RUEL: Retrieval-Augmented User Representation with Edge Browser Logs for Sequential Recommendation

Online recommender systems (RS) aim to match user needs with the vast amount of resources available on various platforms. A key challenge is to model user preferences accurately under the condition of data sparsity. To address this challenge, some methods have leveraged external user behavior data from multiple platforms to enrich user representation. However, all of these methods require a consistent user ID across platforms and ignore the information from similar users. In this study, we propose RUEL, a novel retrieval-based sequential recommender that can effectively incorporate external anonymous user behavior data from Edge browser logs to enhance recommendation. We first collect and preprocess a large volume of Edge browser logs over a one-year period and link them to target entities that correspond to candidate items in recommendation datasets. We then design a contrastive learning framework with a momentum encoder and a memory bank to retrieve the most relevant and diverse browsing sequences from the full browsing log based on the semantic similarity between user representations. After retrieval, we apply an item-level attentive selector to filter out noisy items and generate refined sequence embeddings for the final predictor. RUEL is the first method that connects user browsing data with typical recommendation datasets and can be generalized to various recommendation scenarios and datasets. We conduct extensive experiments on four real datasets for sequential recommendation tasks and demonstrate that RUEL significantly outperforms state-of-the-art baselines. We also conduct ablation studies and qualitative analysis to validate the effectiveness of each component of RUEL and provide additional insights into our method.
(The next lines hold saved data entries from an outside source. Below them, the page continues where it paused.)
Relaxed point defects in CaMg2N2 (P-3m1)

Each is one defect in a periodic cell, named by the atoms that it adds and removes. Nearby atoms may have rearranged, and its site needn't be the most stable one. Unless it was free, the lattice is the bulk crystal's, which may come from another functional.

One N vacancy (Ca18Mg36N35, charge +2, atomic moments summing to 0.3 μB), loosely relaxed in r2SCAN:
89
Lattice="10.5897 0 0 5.2949 9.171 0 0 0 12.1125" pbc="T T T"
Ca 10.59 6.124 0.005
Ca 8.836 9.164 0.007
Ca 12.345 9.164 0.007
N 5.295 1.02 1.617
N 3.539 4.08 1.601
N 7.049 4.082 1.599
N 5.296 7.12 1.599
N 8.824 7.13 1.62
N 12.357 7.131 1.618
N 1.769 1.014 1.663
N 8.821 1.015 1.661
N 10.59 4.082 1.664
Mg 10.589 2.037 2.008
Mg 3.558 2.071 2.145
Mg 7.03 2.072 2.145
Mg 8.779 5.101 2.145
Mg 12.399 5.101 2.147
Mg 7.044 8.107 2.144
Mg 14.136 8.106 2.144
Mg 5.294 5.093 2.164
Mg 10.589 8.15 2.179
Mg 1.951 0.91 3.798
Mg 8.642 0.912 3.797
Mg 10.589 4.291 3.798
Mg 5.296 1.009 3.87
Mg 3.541 4.081 3.868
Mg 7.051 4.08 3.866
Mg 5.295 7.121 3.865
Mg 8.834 7.137 3.871
Mg 12.349 7.137 3.871
N 3.53 2.05 4.438
N 7.06 2.051 4.438
N 5.296 5.094 4.436
N 8.811 5.087 4.443
N 12.366 5.085 4.44
N 7.047 8.142 4.442
N 14.134 8.144 4.439
N 10.591 8.15 4.434
Ca 5.295 3.055 6.067
Ca 3.53 6.114 6.065
Ca 7.064 6.116 6.062
Ca 10.593 6.131 6.099
Ca 8.84 9.165 6.098
Ca 12.344 9.164 6.099
Ca 1.881 3.122 6.16
Ca 8.716 3.121 6.154
Ca 5.297 9.043 6.154
N 1.764 1.019 7.665
N 5.295 1.01 7.692
N 8.827 1.019 7.668
N 3.526 4.073 7.682
N 7.067 4.07 7.68
N 10.59 4.073 7.664
N 5.294 7.14 7.681
N 8.833 7.137 7.692
N 12.349 7.136 7.693
Mg 10.59 2.036 8.223
Mg 5.298 5.095 8.241
Mg 3.547 2.02 8.269
Mg 7.044 2.02 8.268
Mg 8.831 5.117 8.268
Mg 12.348 5.117 8.269
Mg 7.082 8.144 8.267
Mg 14.097 8.146 8.269
Mg 10.59 8.151 8.268
Mg 1.76 1.022 9.937
Mg 8.831 1.021 9.938
Mg 3.537 4.078 9.919
Mg 7.057 4.078 9.918
Mg 10.591 4.068 9.936
Mg 5.297 7.128 9.918
Mg 5.297 1.01 9.953
Mg 8.833 7.136 9.954
Mg 12.349 7.138 9.954
N 3.528 2.038 10.494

翻译：在线推荐系统旨在将用户需求与各平台海量资源进行匹配。其核心挑战在于数据稀疏条件下准确建模用户偏好。为解决该问题，现有方法通过整合多平台外部用户行为数据来丰富用户表征，但这些方法均需跨平台统一用户标识，且忽略了相似用户的信息。本文提出RUEL——一种新型基于检索的序列推荐模型，可有效整合Edge浏览器日志中的外部匿名用户行为数据以增强推荐。我们首先收集并预处理一年期内的大规模Edge浏览器日志，将其链接至推荐数据集中候选物品对应的目标实体；进而设计基于动量编码器与存储库的对比学习框架，依据用户表征间的语义相似度从完整浏览日志中检索最相关且多样化的浏览序列。检索后，采用逐物品注意力选择器过滤噪声项，生成精炼序列嵌入以用于最终预测。RUEL是首个将用户浏览数据与典型推荐数据集相连接的方法，可泛化至多种推荐场景与数据集。我们基于四个真实数据集开展序列推荐任务的大量实验，证明RUEL显著优于现有最优基线方法。通过消融实验与定性分析，我们验证了RUEL各组件的有效性，并提供了对该方法的深入见解。